▸ **Problem to work on**: Your response must be an exact transcription of the lines from the one containing "Pb 3.087 1.751 -2.576" through the final line of the data.
==============================
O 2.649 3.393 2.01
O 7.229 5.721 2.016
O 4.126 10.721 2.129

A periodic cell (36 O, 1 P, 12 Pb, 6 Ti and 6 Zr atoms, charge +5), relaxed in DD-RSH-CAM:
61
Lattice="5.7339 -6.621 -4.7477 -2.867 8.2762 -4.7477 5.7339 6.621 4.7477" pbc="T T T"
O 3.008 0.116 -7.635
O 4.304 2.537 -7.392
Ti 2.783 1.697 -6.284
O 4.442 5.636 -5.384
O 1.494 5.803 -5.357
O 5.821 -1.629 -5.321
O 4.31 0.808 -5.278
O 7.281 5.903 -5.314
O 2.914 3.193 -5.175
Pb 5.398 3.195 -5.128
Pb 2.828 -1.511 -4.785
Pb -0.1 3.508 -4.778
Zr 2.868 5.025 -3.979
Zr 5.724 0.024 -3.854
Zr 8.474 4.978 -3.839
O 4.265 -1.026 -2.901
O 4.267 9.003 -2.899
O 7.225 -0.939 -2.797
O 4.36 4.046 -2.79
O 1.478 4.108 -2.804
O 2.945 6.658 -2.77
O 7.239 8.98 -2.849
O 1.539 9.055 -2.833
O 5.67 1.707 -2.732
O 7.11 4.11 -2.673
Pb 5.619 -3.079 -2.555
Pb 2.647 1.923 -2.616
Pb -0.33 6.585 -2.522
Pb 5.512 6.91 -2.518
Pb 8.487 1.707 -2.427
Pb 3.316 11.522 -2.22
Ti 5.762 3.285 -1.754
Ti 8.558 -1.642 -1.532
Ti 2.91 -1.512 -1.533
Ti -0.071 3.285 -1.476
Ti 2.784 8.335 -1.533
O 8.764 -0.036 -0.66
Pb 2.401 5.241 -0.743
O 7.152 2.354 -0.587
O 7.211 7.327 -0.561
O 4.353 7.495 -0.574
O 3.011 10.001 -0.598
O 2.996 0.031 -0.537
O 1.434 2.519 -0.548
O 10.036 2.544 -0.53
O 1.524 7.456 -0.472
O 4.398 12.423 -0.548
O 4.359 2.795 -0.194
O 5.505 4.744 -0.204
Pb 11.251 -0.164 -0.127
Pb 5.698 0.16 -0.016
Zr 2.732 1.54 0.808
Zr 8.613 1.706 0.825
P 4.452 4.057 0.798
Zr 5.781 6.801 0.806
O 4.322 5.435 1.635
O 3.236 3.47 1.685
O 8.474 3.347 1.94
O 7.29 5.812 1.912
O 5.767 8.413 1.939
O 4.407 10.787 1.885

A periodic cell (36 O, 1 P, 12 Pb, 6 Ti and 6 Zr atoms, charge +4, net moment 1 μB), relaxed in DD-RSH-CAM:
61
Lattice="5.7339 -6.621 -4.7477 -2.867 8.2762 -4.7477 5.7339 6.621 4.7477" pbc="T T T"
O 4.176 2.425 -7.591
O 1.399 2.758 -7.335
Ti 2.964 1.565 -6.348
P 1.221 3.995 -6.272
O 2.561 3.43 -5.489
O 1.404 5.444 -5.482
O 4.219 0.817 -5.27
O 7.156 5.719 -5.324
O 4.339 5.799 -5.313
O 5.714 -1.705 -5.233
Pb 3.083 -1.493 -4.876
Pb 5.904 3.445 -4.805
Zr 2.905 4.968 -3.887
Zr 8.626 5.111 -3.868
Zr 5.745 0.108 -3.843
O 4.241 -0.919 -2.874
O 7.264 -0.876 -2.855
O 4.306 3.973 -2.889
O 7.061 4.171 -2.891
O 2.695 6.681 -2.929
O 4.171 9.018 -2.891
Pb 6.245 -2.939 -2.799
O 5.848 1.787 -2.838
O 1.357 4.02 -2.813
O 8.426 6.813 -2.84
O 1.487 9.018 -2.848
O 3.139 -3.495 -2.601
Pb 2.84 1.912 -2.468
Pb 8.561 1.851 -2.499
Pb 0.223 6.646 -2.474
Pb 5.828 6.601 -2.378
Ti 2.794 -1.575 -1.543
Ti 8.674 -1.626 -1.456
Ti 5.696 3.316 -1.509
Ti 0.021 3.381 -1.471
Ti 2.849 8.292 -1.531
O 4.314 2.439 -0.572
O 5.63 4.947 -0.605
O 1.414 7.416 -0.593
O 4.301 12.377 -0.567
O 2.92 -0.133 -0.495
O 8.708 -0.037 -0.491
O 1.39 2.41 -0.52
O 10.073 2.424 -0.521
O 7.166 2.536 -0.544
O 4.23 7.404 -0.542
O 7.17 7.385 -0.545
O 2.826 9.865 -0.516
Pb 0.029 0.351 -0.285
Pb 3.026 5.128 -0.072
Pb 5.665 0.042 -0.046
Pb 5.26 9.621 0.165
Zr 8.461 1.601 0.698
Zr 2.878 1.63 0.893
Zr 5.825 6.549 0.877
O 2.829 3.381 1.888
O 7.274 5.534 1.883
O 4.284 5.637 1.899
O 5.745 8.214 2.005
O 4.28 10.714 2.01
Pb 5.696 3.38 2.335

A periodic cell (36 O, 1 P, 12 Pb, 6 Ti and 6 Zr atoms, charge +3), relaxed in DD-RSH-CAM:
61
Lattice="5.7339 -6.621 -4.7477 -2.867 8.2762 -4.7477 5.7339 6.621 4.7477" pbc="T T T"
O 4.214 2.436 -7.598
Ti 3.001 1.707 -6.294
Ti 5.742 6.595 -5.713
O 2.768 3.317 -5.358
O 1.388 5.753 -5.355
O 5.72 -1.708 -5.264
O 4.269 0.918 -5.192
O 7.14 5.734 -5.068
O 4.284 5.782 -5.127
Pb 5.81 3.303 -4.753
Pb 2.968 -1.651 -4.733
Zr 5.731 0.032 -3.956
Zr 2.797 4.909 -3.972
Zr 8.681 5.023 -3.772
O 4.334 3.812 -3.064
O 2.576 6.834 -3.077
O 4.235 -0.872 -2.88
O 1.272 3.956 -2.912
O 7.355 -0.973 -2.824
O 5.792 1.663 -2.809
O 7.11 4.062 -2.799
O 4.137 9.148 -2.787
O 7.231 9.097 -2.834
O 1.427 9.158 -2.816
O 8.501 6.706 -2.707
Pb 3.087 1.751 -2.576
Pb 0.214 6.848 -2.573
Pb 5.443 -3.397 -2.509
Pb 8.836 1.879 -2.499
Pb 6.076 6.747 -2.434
==============================
▸ **Result below**:
Pb 3.087 1.751 -2.576
Pb 0.214 6.848 -2.573
Pb 5.443 -3.397 -2.509
Pb 8.836 1.879 -2.499
Pb 6.076 6.747 -2.434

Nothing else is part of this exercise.